Abraham Lincoln debating against Stephen Douglas on the campaign trail for the Illinois Senate race.

Abraham Lincoln

Sometimes an initial lack of success leads to bigger things. In 1858 Abraham Lincoln ran against Stephen A. Douglas for senator of Illinois. Lincoln set the tone for that campaign when he addressed the volatile slavery issue with his prophetic statement, “A house divided against itself cannot stand.” Douglas accepted Lincoln's challenge to participate in seven debates throughout Illinois. Between August and October crowds as large as Twenty Thousand stood for three hours in each city to hear them speak.

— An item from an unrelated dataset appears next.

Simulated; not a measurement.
{"film": "amorphous In–Ga oxide (In:Ga = 1:2)", "defect": "one H in an oxygen vacancy", "series": "Single H atoms in oxygen vacancies in amorphous In–Ga oxide (In:Ga = 1:2), from site to site", "method": "Plane-wave PAW DFT in our DFT code, at the one k-point (¼, ¼, ¼) and at the film's own fixed lattice. r²SCAN found the structures, with the middle of a smooth cutoff at 330 eV in the searches and then at 540 eV. HSE06, DD-PBE0 and HISS are single points at those structures, at 510 eV. DD-PBE0 has 1/ε∞ = 0.284 of exact exchange, by the film's calculated ε∞, and HISS is a double range-separated hybrid. An even number of electrons was relaxed without spin, and then tested for a lower magnetic state in r²SCAN, but in the hybrids only at saddles with a narrow gap. \"HSE06, relaxed\" is no single point, but has each structure converged again in HSE06. At each charge DFT relaxed starting structures about the site, and for a full shell that stayed there a learned potential proposed more. The lowest form at the site was taken, which needn't be the lowest in the cell. Where hops were searched, it then settled, step by step, into any lower minimum that it reaches, with its electrons kept, over less than 0.2 eV or before any hop, and values are for the settled form unless they say otherwise. Only forms with the H on metal were searched, and a hydroxyl beside trapped electrons may lie lower. Further electrons count as the defect's if a metal within 4.2 Å of the H has a good share of them, so their trap may be a new bond beside it. Some starts at −1 moved metals or an O by 1 to 3 Å to make room for one, and how fast such a form arises is unknown. A formation energy has the Fermi level at the conduction edge, counts O from ½O₂ and H from ½H₂ at rest, and has Kumagai and Oba's correction for a charge's images. A level (q/q′) is the Fermi level at which those charges tie. Levels are counted from the same method's conduction edge in the perfect cell, with its atoms at rest, so a negative one is in the gap and a positive one in the band. That edge is at Γ, from a 2×2×2 mesh. Electrons that spread over more than a quarter of the atoms are the band's, and give no value. Atoms' shares and charges, lengths and harmonic wavenumbers are r²SCAN's. A free energy adds the ideal gas and three modes for each atom that comes or goes, and no other change in the film's vibrations or edges. To see whether the glass itself had relaxed, each full shell's form was undone, with any missing O put back in the best of up to 25 holes. A form one hop away wasn't, and may include such a gain. It's the end of one of the lowest few hops, and others may end lower. In, Ga and Zn count as bonded to O within 2.65, 2.35 and 2.5 Å, and to H within 2.45, 2.2 and 2.25. A bond to O is broken or made if it passes that by 0.15 Å on both sides. Coordinates are in Å from the O, the vacant site, the H or the middle of two H.", "film's_making": "The film is modelled by 8 cubic, periodic and stoichiometric cells of 180 atoms, with no surface and no hydrogen of their own. A learned potential cooled each from a melt, at 10 K/ps from 1,900 to 700 K, at no pressure. r²SCAN relaxed the cells to zero pressure, though a cube keeps a shear stress of about 1 GPa, and aged them: it put a vacancy (neutral, and +2) or a proton at each O, or a hydride beside each metal atom, relaxed, undid that and relaxed again, and kept any form that was over 0.04 eV lower with no O–O or metal–metal bond. A wider search can still find lower ones. A sputtered or ALD film isn't made so, and its structure may differ.", "known_errors": "At 34 sites r²SCAN's search was repeated with twice the effort and another seed. Of their 60 forms, 49 kept their energy within 0.05 eV. Seven came out lower, by up to 0.4 eV (about 30% of r²SCAN's gap), and four higher, by up to 0.75. Where a search of the whole cell converged a vacancy, H⁺ or H⁻ at the same site, that was over 0.05 eV lower in 45 of about 520 comparisons, and by up to 0.9. Forms in five compositions were relaxed again in cells eight times as large, in r²SCAN at the lower cutoff and with no new search. Some bare vacancies then gave their electrons to the band, and fell by 0.4 to 1.5 eV (30% of r²SCAN's gap or more), so the small cell can hold forms that a film wouldn't. They were all three neutral ones whose filled level lay within 0.3 eV of the conduction edge, three of 13 from there to 0.7, and seven of eight at +1 within 0.6, but none of 14 deeper forms. With electrons kept at the defect, 39 levels moved by 0.05 eV (root mean square; 4% of that gap), and 81 formation energies by 0.06, but 20 others, in which more than five atoms move over 0.5 Å, by 0.18 (15%). At the same structures, 16 r²SCAN levels differed in VASP by 0.04 eV, and 40 formation energies by 0.07 (root mean squares; 3 and 5% of the gap). From each method's conduction edge, 29 levels lay on average 0.57 eV higher in r²SCAN than in the RPA with G₀W₀'s edge, and 0.40 higher in HSE06 (19 and 14% of G₀W₀'s gap). DD-PBE0's and HISS's differed from the RPA's by 2 and 5% of it (root mean squares), though their gaps are 17% wider. Those tests were made before starts that rearrange the film were added at −1. With about twice the starts, that form's energy then stayed within 0.05 eV at 11 of 16 sites, fell at two, by up to 0.7 eV (about half of r²SCAN's gap), and rose at three, by up to 0.5. In cells eight times as large, 20 forms with two electrons trapped beside one H were relaxed again too. Five of the nine whose filled level lay over r²SCAN's conduction edge or within 0.3 eV of it gave them to the band, but none of 11 deeper ones. With their electrons kept, their levels moved by 0.05 eV (root mean square; 3% of r²SCAN's gap). Where charge 0 has only two or three starts, its form is often missed or too high: at 33 sites that once had one, up to eight more found it again or lowered it at 13, by up to 0.6 eV.", "lab_check": "We found no measured thermodynamic level or formation energy of this defect in an amorphous film, so those and their trends with composition are unchecked. In crystalline ZnO, r²SCAN makes H on an O site a shallow donor, as is observed. Five of hydrogen's harmonic wavenumbers in crystalline ZnO and In₂O₃ were 5.3% from measured ones in r²SCAN (root mean square, with the stretches' anharmonicity taken out), which just misses our bar of 5%. This defect's two were 8% low and 5% high. HSE06's gap of amorphous InGaZnO₄ is 21% under measured ones, and DD-PBE0's and HISS's are 8 to 9% over.", "cell": {"atoms": "In24 Ga48 O108", "side_Å": 13.1, "film's_density_g/cm³": 5.82}, "site": "cell 4, site 116 (InGa2), an O that was chosen at random, apart from its cell's others", "that_O_in_the_perfect_film": {"its_metals_(and_how_many_O_each_has)": "Ga at 1.84 Å (4 O), Ga at 1.99 Å (5 O), In at 2.09 Å (5 O)", "Bader_charge_e": -1.31, "electron's_potential_energy_over_the_mean_at_O_eV": -0.02, "atoms_within_3.5_Å_xyz": "O 0.00 0.00 0.00; Ga 1.24 1.33 0.26; Ga 0.38 -0.84 1.77; In -0.78 -0.15 -1.93; O 1.76 0.48 1.88; O -0.18 -2.52 1.08; O 2.60 1.17 -1.00; O 0.38 1.51 -2.61; O -2.68 -1.64 -0.07; In 0.74 -2.99 -0.76; O 0.74 2.98 0.81; O 2.60 -1.93 0.05; O -0.88 -2.39 -2.06; O -0.86 -0.62 3.11; O 1.88 -0.75 -2.65; O -2.74 0.48 -2.08"}, "cell's_gap_eV": {"r²SCAN": 1.86, "HSE06": 2.96, "DD-PBE0": 4.0, "HISS": 3.95, "HSE06, relaxed": 3.01}, "calculated_static_permittivity_in_the_correction": 12.8, "charges": [{"charge": "+1", "starting_structures": "28", "hydrogen_is": "H on metal", "hydrogen": [{"nearest_O_Å": 2.704, "its_metals": "Ga at 1.66 Å (3 O), In at 1.95 Å (4 O)", "Bader_charge_e": -0.45}], "from_the_chosen_site_Å": 0.44, "film's_change": {"furthest_move": "O by 0.47 Å", "bonds_broken": "2 In–O"}, "atoms_within_3.5_Å_xyz": "H 0.00 0.00 0.00; Ga 1.24 0.98 0.52; In -0.65 -0.41 -1.80; O 1.75 0.00 2.06; O 0.52 1.25 -2.41; Ga 0.53 -1.31 2.45; O 2.65 0.82 -0.67; O -0.03 -2.62 1.27; O 0.82 2.62 1.10; O -2.54 -1.87 0.20; O -2.60 0.21 -1.82; O -0.73 -2.63 -1.79; O 1.96 -1.04 -2.39; O -1.07 -0.79 3.11; In 0.89 -3.29 -0.46", "H's_wavenumbers_cm⁻¹": [1581, 979, 591], "formation_energy_eV": {"r²SCAN": 3.47, "HSE06": 3.42, "DD-PBE0": 3.87, "HISS": 3.94, "HSE06, relaxed": 3.44}, "of_which_the_images'_correction_in_r²SCAN_eV": 0.12, "a_lower_form_one_hop_away": {"hop": "from H on metal to a hydroxyl", "barrier_in_r²SCAN_eV": 1.13, "formation_energy_eV": {"r²SCAN": 2.99, "HSE06": 2.94, "DD-PBE0": 3.42, "HISS": 3.62, "HSE06, relaxed": 2.96}}, "to_add_for_a_free_energy_eV": {"for its O, against 0.2 bar of O₂": {"100 °C": -0.39, "250 °C": -0.54, "400 °C": -0.68}, "for its H, against 0.05 bar of H₂": {"100 °C": 0.31, "250 °C": 0.43, "400 °C": 0.55}, "note": "Those two gases can't be in equilibrium together. In H₂, water sets a far lower potential for O, which wasn't calculated."}}, {"charge": "0", "starting_structures": "11, of which 8 gave electrons to the conduction band", "hydrogen_is": "H on metal", "hydrogen": [{"nearest_O_Å": 2.692, "its_metals": "Ga at 1.58 Å (3 O)", "Bader_charge_e": -0.42}], "trapped_electrons": {"of_the_highest_filled_level": "In with 4 O has 29% (and gains 0.48 e), In with 5 O has 7% (and gains 0.10 e)", "closest_of_those_metals": "In–In at 3.26 Å, against 3.43 in the perfect film"}, "from_the_chosen_site_Å": 1.11, "film's_change": {"furthest_move": "Ga by 0.71 Å", "move_over_0.5_Å": "2 Ga", "bonds_broken": "1 In–O and 1 Ga–O", "bonds_made": "1 Ga–O"}, "trapped_electrons'_Kohn–Sham_level_eV": {"r²SCAN": -0.15, "HSE06": -0.65, "DD-PBE0": -1.55, "HISS": -1.17, "HSE06, relaxed": -0.72}, "formation_energy_eV": {"r²SCAN": 4.66, "HSE06": 4.48, "DD-PBE0": 4.53, "HISS": 4.77, "HSE06, relaxed": 4.47}}, {"charge": "−1", "starting_structures": "72, of which 26 gave electrons to the conduction band, 4 trapped their charge elsewhere in the film and 3 went to another place or bonding", "hydrogen_is": "H on metal", "hydrogen": [{"nearest_O_Å": 2.733, "its_metals": "Ga at 1.57 Å (3 O), In at 2.18 Å (3 O)", "Bader_charge_e": -0.43}], "trapped_electrons": {"of_the_highest_filled_level": "In with 3 O has 23% (and gains 0.73 e), In with 4 O has 14% (and gains 0.38 e)", "closest_of_those_metals": "In–In at 2.87 Å, against 3.43 in the perfect film"}, "from_the_chosen_site_Å": 0.76, "film's_change": {"furthest_move": "O by 0.91 Å", "move_over_0.5_Å": "2 O", "bonds_broken": "3 In–O"}, "atoms_within_3.5_Å_xyz": "H 0.00 0.00 0.00; Ga 1.39 0.65 0.33; In -0.32 -0.96 -1.93; O 1.97 -0.34 1.87; O 1.09 2.35 0.91; Ga 0.73 -1.67 2.21; O 0.73 0.80 -2.69; O 2.83 0.44 -0.83; O -2.30 -0.22 -2.08; O -0.89 -1.14 2.84; O -0.96 2.74 -1.32; O 0.16 -3.05 1.10; O -2.33 -2.37 -0.13", "H's_wavenumbers_cm⁻¹": [1852, 770, 623], "trapped_electrons'_Kohn–Sham_level_eV": {"r²SCAN": -0.24, "HSE06": -0.82, "DD-PBE0": -1.72, "HISS": -1.33, "HSE06, relaxed": -0.89}, "formation_energy_eV": {"r²SCAN": 4.39, "HSE06": 3.88, "DD-PBE0": 3.5, "HISS": 3.82, "HSE06, relaxed": 3.83}, "of_which_the_images'_correction_in_r²SCAN_eV": 0.1, "to_add_for_a_free_energy_eV": {"for its O, against 0.2 bar of O₂": {"100 °C": -0.39, "250 °C": -0.54, "400 °C": -0.68}, "for its H, against 0.05 bar of H₂": {"100 °C": 0.32, "250 °C": 0.44, "400 °C": 0.56}, "note": "Those two gases can't be in equilibrium together. In H₂, water sets a far lower potential for O, which wasn't calculated."}}], "level_(+1/−1)_from_the_conduction_edge_eV": {"r²SCAN": 0.46, "HSE06": 0.23, "DD-PBE0": -0.19, "HISS": -0.06, "HSE06, relaxed": 0.2}, "that_level_with_the_lower_forms_one_hop_away_eV": {"r²SCAN": 0.7, "HSE06": 0.47, "DD-PBE0": 0.04, "HISS": 0.1, "HSE06, relaxed": 0.44}, "stable_charge_at_the_conduction_edge,_before_any_hop": {"r²SCAN": "+1", "HSE06": "+1", "DD-PBE0": "−1", "HISS": "−1", "HSE06, relaxed": "+1"}, "those_methods_agree_on_it": false, "formation_energy_of_this_site's_vacancy_with_no_H,_before_any_settling_elsewhere,_by_charge_eV": {"+2": {"r²SCAN": 3.97, "HSE06": 4.15, "DD-PBE0": 5.1, "HISS": 5.34, "HSE06, relaxed": 4.2}, "0": {"r²SCAN": 3.6, "HSE06": 3.31, "DD-PBE0": 3.36, "HISS": 3.61, "HSE06, relaxed": 3.3}}, "energy_of_filling_it_from_H₂,_for_each_H,_with_electrons_at_the_conduction_edge_eV": {"from charge 0 to +1": {"r²SCAN": -0.13, "HSE06": 0.11, "DD-PBE0": 0.51, "HISS": 0.33, "HSE06, relaxed": 0.14}, "from charge +2 to +1": {"r²SCAN": -0.51, "HSE06": -0.72, "DD-PBE0": -1.22, "HISS": -1.4, "HSE06, relaxed": -0.76}}, "notes": ["At charge 0, in r²SCAN, the highest filled level lies over the conduction edge or within 0.6 eV of it, so in a larger cell the band may take its electrons.", "At charge −1, in r²SCAN, the highest filled level lies over the conduction edge or within 0.3 eV of it, so in a larger cell the band may take its electrons.", "In DD-PBE0 and HISS, the other charge is the stable one after that hop."], "note_on_the_runs": "A run of rough relaxations has up to four, with the time of all and the steps of the longest.", "run_times": ["rough r²SCAN relaxations of a search, in our DFT code, 12 runs (180 atoms): 47 to 597 s each on 8 vCPUs (AMD EPYC, Intel Xeon).", "relaxations with a learned potential, and not DFT, 2 runs (180 atoms): 8 s each on one shared H100.", "rough r²SCAN relaxations of a search, in our DFT code, 29 runs (180 atoms): 121 to 1,802 s each on 4 vCPUs (AMD EPYC, Intel Xeon).", "r²SCAN relaxation and single point, in our DFT code, 3 runs (180 atoms): 322 to 1,241 s each on 8 vCPUs (AMD EPYC, Intel Xeon).", "single points in HSE06, DD-PBE0, HISS, with the search for lower states, in our DFT code, 2 runs (180 atoms): 45 to 99 s each on one H100.", "HSE06 relaxation and single point, in our DFT code, 2 runs (180 atoms): 27 to 47 s each on one H100.", "r²SCAN force constants by finite differences, in our DFT code, 3 runs (180 atoms): 229 to 580 s each on 8 vCPUs (AMD EPYC, Intel Xeon).", "single points in HSE06, DD-PBE0, HISS, with the search for lower states, in our DFT code (180 atoms): 943 s on 16 vCPUs (AMD EPYC).", "HSE06 relaxation and single point, in our DFT code (180 atoms): 402 s on 16 vCPUs (AMD EPYC).", "the molecule O₂ in each method, in our DFT code (2 atoms): 44 s on one H200.", "the molecule H₂ in each method, in our DFT code (2 atoms): 43 s on one H200.", "rough r²SCAN relaxations of a search, in our DFT code (180 atoms): 8 s on one H200.", "r²SCAN relaxation and single point, in our DFT code (180 atoms): 12 s on one H200.", "single points in HSE06, DD-PBE0, HISS, with the search for lower states, in our DFT code (180 atoms): 38 s on one H200.", "HSE06 relaxation and single point, in our DFT code (180 atoms): 19 s on one H200.", "single points in r²SCAN, HSE06, DD-PBE0, HISS, with the search for lower states, in our DFT code (180 atoms): 125 s on one H200.", "single points in HSE06, with the search for lower states, in our DFT code (180 atoms): 38 s on one H200."]}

A New York Evening Post reporter wrote in repose, “I must confess that long Abe's appearance is not comely, but stir him up and the fire of genius plays on every feature.” Listening to him calmly and unprejudiced, I was convinced that he has no superior as a stump speaker. Interestingly Katharine Stubergh Keller modeled Lincoln's face from a copy of a rare 1860 life cast mask of the president she had acquired. She then loaned the mask to Disney to make their famous animatronic Lincoln at Disneyland. Lincoln lost the senatorial election, but in debating with Douglass he gained a national reputation that won him the Republican nomination for president in 1860. In the months between his election and inauguration seven states of the deep south (those most dependent on slavery) left the union. Just a few weeks later Confederate officials demanded the surrender of Fort Sumter in the harbor of Charleston South Carolina. On April 12 1861 they fired on the fort and the only war fought on American soil began. Four more slave states left the union before Lee surrendered to Grant on April 9th 1865 bringing an end to the civil war. Three million Americans had fought, six hundred thousand died.

Lincoln's deep commitment to preserving the union no matter what the consequences to himself had triumphed. Just over a week later on Good Friday. John Wilkes Booth shot and mortally wounded Lincoln at Ford's Theater. The nation's greatest president died the next morning April 15th 1865.